First I wanted to find the area of the triangular basis so I started with the height to $B_1B_2$, $\,\,\overrightarrow{AE}$.
I found that the line $B_1B_2$ is:
$$(5,2,-3) + t(2,-8,2)$$
A general point on the line would be $$E(5+2t,2-8t,-3+2t)$$ and AE would be
$$\overrightarrow{AE} = (2+2t,4-8t,-4+2t)$$
AE is a height so $$\overrightarrow{B_1B_2}\cdot\overrightarrow{AE}=(2+2t,4-8t,-4+2t)\cdot(2,-8,2)=0$$ $$72t = 36 \Rightarrow t=2$$
$$\overrightarrow{AE} = (6,-12,0)$$ $$\left\lvert\overrightarrow{AE}\right\rvert = 6\sqrt{5},\,\,\left\lvert\overrightarrow{B_1B_2}\right\rvert = 6\sqrt{2}$$
Because $AB_1B_2$ and $\pi$ are parallel, the distance from each of the points $A$, $B_1$, $B_2$ to the plane $\pi$ will be equal. This distance is calculated and it is $3$.

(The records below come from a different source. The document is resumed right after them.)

First-principles data

formula	space group	system	functional	remark	result
cubic Cl₆Cs₂InLi	Fm3̄m	oxygen on the chlorine site, 8.33% O	DFT-PBE	-	M_tot per cell 1 μ_B; maximum atom-resolved spin moment 0.943 μ_B
monoclinic ordered Si₂.₅Ge₀.₅N₄	Pm	neutral nitrogen vacancy defect (site 2 of 8), 28-atom cell	PBE+D3(BJ)	-	M_tot per cell 1 μ_B; maximum atom-resolved spin moment 0.209 μ_B
rhombohedral PbSSnTe	R3m	neutral tellurium vacancy defect, 28-atom cell	PBE+rVV10L	doubtful	M_tot per cell 0.009 μ_B
rutile (O₂Ti)	-	neutral fluorine interstitial, 24-atom cell	DFT (LDA)	-	M_tot per cell 1 μ_B; maximum atom-resolved spin moment 0.486 μ_B
trigonal ordered Zr₀.₅Ti₀.₅SSe	P3m1	arsenic on the selenium site (next to 3 Ti), 12.5% As	r2SCAN+rVV10	doubtful	M_tot per cell 0.312 μ_B; maximum atom-resolved spin moment 0.083 μ_B
trigonal MoSeTe₃Ti	P3m1	neutral titanium vacancy defect, 24-atom cell	rev-vdW-DF2	-	M_tot per cell 0.002 μ_B; maximum atom-resolved spin moment 0.001 μ_B
orthorhombic ordered Ba₀.₅Sr₀.₅F₂	Pmn2₁	neutral strontium vacancy defect, 24-atom cell	DFT-PBE	-	M_tot per cell 2 μ_B; maximum atom-resolved spin moment 0.201 μ_B
rhombohedral ordered In₀.₅Ga₀.₂₅Al₀.₂₅As	R3m	neutral arsenic vacancy defect (next to 1 Ga and 3 In), 32-atom cell	hybrid DFT (HSE06)	doubtful	M_tot per cell 0.498 μ_B; maximum atom-resolved spin moment 0.058 μ_B
trigonal C₂Na₂Pd	P3̄m1	boron on the carbon site, under -2% of biaxial strain in the (0001) plane (on the ordered crystal's own axes), 1 in 12	DFT-PBE	-	M_tot per cell 1 μ_B; maximum atom-resolved spin moment 0.298 μ_B
orthorhombic ordered Ge₀.₂₅Si₀.₇₅O₂	Cmmm	neutral silicon vacancy defect (site 1 of 2), 24-atom cell	DFT (LDA)	doubtful: the moment doesn't fit the electron count, so bands are partly filled on this k-mesh	M_tot per cell 3.367 μ_B; maximum atom-resolved spin moment 0.425 μ_B
In3GaSe2S2	P3m1	Ge substituting for In (next to 1 Ga and 3 S), 8.33% Ge	DFT (LDA)	doubtful: the moment doesn't fit the electron count, so bands are partly filled on this k-mesh	M_tot per cell 0.661 μ_B; maximum atom-resolved spin moment 0.113 μ_B
trigonal AlAs₃BGa	P3m1	neutral gallium vacancy defect, 24-atom cell	optB88-vdW	doubtful: the moment doesn't fit the electron count, so bands are partly filled on this k-mesh	M_tot per cell 0.805 μ_B; maximum atom-resolved spin moment 0.224 μ_B
NaNbO3	R3c	N substituting for O, 16.7% N	DFT-PBEsol	-	M_tot per cell 1 μ_B; maximum atom-resolved spin moment 0.566 μ_B
In4PAs3	Amm2	Sn substituting for As (site 2 of 2), 8.33% Sn	DFT (LDA)	doubtful	M_tot per cell 0.000 μ_B; maximum atom-resolved spin moment 0.000 μ_B
calcite-type NNaO₃	-	chlorine on the oxygen site, 16.7% Cl	DFT-PBEsol	doubtful	M_tot per cell 0.143 μ_B; maximum atom-resolved spin moment 0.037 μ_B
orthorhombic ordered Ga₀.₂₅Al₀.₇₅P₀.₇₅As₀.₂₅	Pmm2	neutral aluminum vacancy defect (site 3 of 3), 32-atom cell	DFT-PBE	doubtful: the cell, or its vacuum, may be too small for this result	M_tot per cell 0.993 μ_B; maximum atom-resolved spin moment 0.153 μ_B
rhombohedral ordered Cd₀.₅Hg₀.₅S₀.₅Se₀.₅	R3m	neutral mercury vacancy defect, 28-atom cell	DFT-PBE	doubtful	M_tot per cell 0.444 μ_B; maximum atom-resolved spin moment 0.039 μ_B
InGaAl2N4	P-42m	Hg substituting for Al, 1 in 8	mBJ	-	M_tot per cell 1 μ_B; maximum atom-resolved spin moment 0.163 μ_B
rutile GeO₂	-	neutral germanium vacancy defect, 24-atom cell	DFT (r2SCAN)	-	M_tot per cell 4 μ_B; maximum atom-resolved spin moment 0.498 μ_B
AsBrMo	-	sulfur on the bromine site in a sheet, 1 in 12	HSEsol	doubtful	M_tot per cell 1 μ_B
InTe	P63/mmc	P substituting for Te, 1 in 16	PBE+D3(BJ)	doubtful: the moment doesn't fit the electron count, so bands are partly filled on this k-mesh	M_tot per cell 0.545 μ_B; maximum atom-resolved spin moment 0.045 μ_B
hexagonal ordered Ge₁.₅Si₁.₅N₄	P6̄	carbon on the nitrogen site (next to 3 Si), 1 in 16	DFT-PBEsol	-	M_tot per cell 1 μ_B; maximum atom-resolved spin moment 0.228 μ_B
tetragonal ordered Ga₀.₅Al₀.₅Sb₀.₂₅As₀.₇₅	P4̄m2	germanium on the antimony site, 1 in 4	DFT-PBEsol	doubtful	M_tot per cell 0.276 μ_B; maximum atom-resolved spin moment 0.033 μ_B
trigonal ordered Ga₀.₅Al₀.₅As	P3m1	tin on the gallium site (site 3 of 3), 1 in 9	DFT-PBE	doubtful	M_tot per cell 0.375 μ_B; maximum atom-resolved spin moment 0.053 μ_B
trigonal Cd₃S₂Se₃TeZn₃	P31m	neutral cadmium vacancy defect, 36-atom cell	DFT-PBE	doubtful: the moment doesn't fit the electron count, so bands are partly filled on this k-mesh	M_tot per cell 0.727 μ_B; maximum atom-resolved spin moment 0.104 μ_B
spinel N₄Sn₃	-	neutral tin vacancy defect (6-fold site), 28-atom cell	DFT-PBE	-	M_tot per cell 4 μ_B; maximum atom-resolved spin moment 0.475 μ_B
orthorhombic AlB₂N₃	Cmc2₁	neutral interstitial nitrogen, 48-atom cell	DFT-PBE	-	M_tot per cell 1 μ_B; maximum atom-resolved spin moment 0.319 μ_B
zinc-blende InAs	F-43m	neutral As interstitial, 32-atom cell	DFT-PBEsol	doubtful: the moment doesn't fit the electron count, so bands are partly filled on this k-mesh	M_tot per cell 0.852 μ_B; maximum atom-resolved spin moment 0.122 μ_B
rhombohedral In₃O₆Sc	R3	zinc on the indium site (site 3 of 3), 1 in 12	DFT (LDA)	-	M_tot per cell 0.998 μ_B; maximum atom-resolved spin moment 0.097 μ_B
tetragonal ordered Mg₀.₈Zn₀.₂O	I4/m	neutral magnesium vacancy defect, 40-atom cell	DFT-PBEsol	doubtful: the moment doesn't fit the electron count, so bands are partly filled on this k-mesh	M_tot per cell 0.963 μ_B; maximum atom-resolved spin moment 0.149 μ_B
rock-salt AlN	-	carbon on the nitrogen site, 3.7% C	WC	doubtful: the moment doesn't fit the electron count, so bands are partly filled on this k-mesh	M_tot per cell 0.782 μ_B; maximum atom-resolved spin moment 0.268 μ_B
HfNCl	Pmmn	neutral N vacancy, 24-atom cell	DFT (LDA)	doubtful	M_tot per cell 0.043 μ_B; maximum atom-resolved spin moment 0.008 μ_B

Then the volume of the the pyramid is $$V = \frac{S_{AB_1B_2}\cdot h}{3}$$
This leads to $V=18\sqrt{10}$ but $V=18$
What did I do wrong?
The issue is that $(\pi)$ is not parallel to $AB_1B_1$ (as claimed in your text) because:
$$\vec{AB_1} \times \vec{AB_2}=\begin{pmatrix}2\\4\\-4\end{pmatrix} \times \begin{pmatrix}4\\-4\\-2\end{pmatrix}=\begin{pmatrix}8\\-12\\-24\end{pmatrix}$$
is not proportional to the normal vector $\begin{pmatrix}2\\1\\2\end{pmatrix}$ of plane $(\pi)$.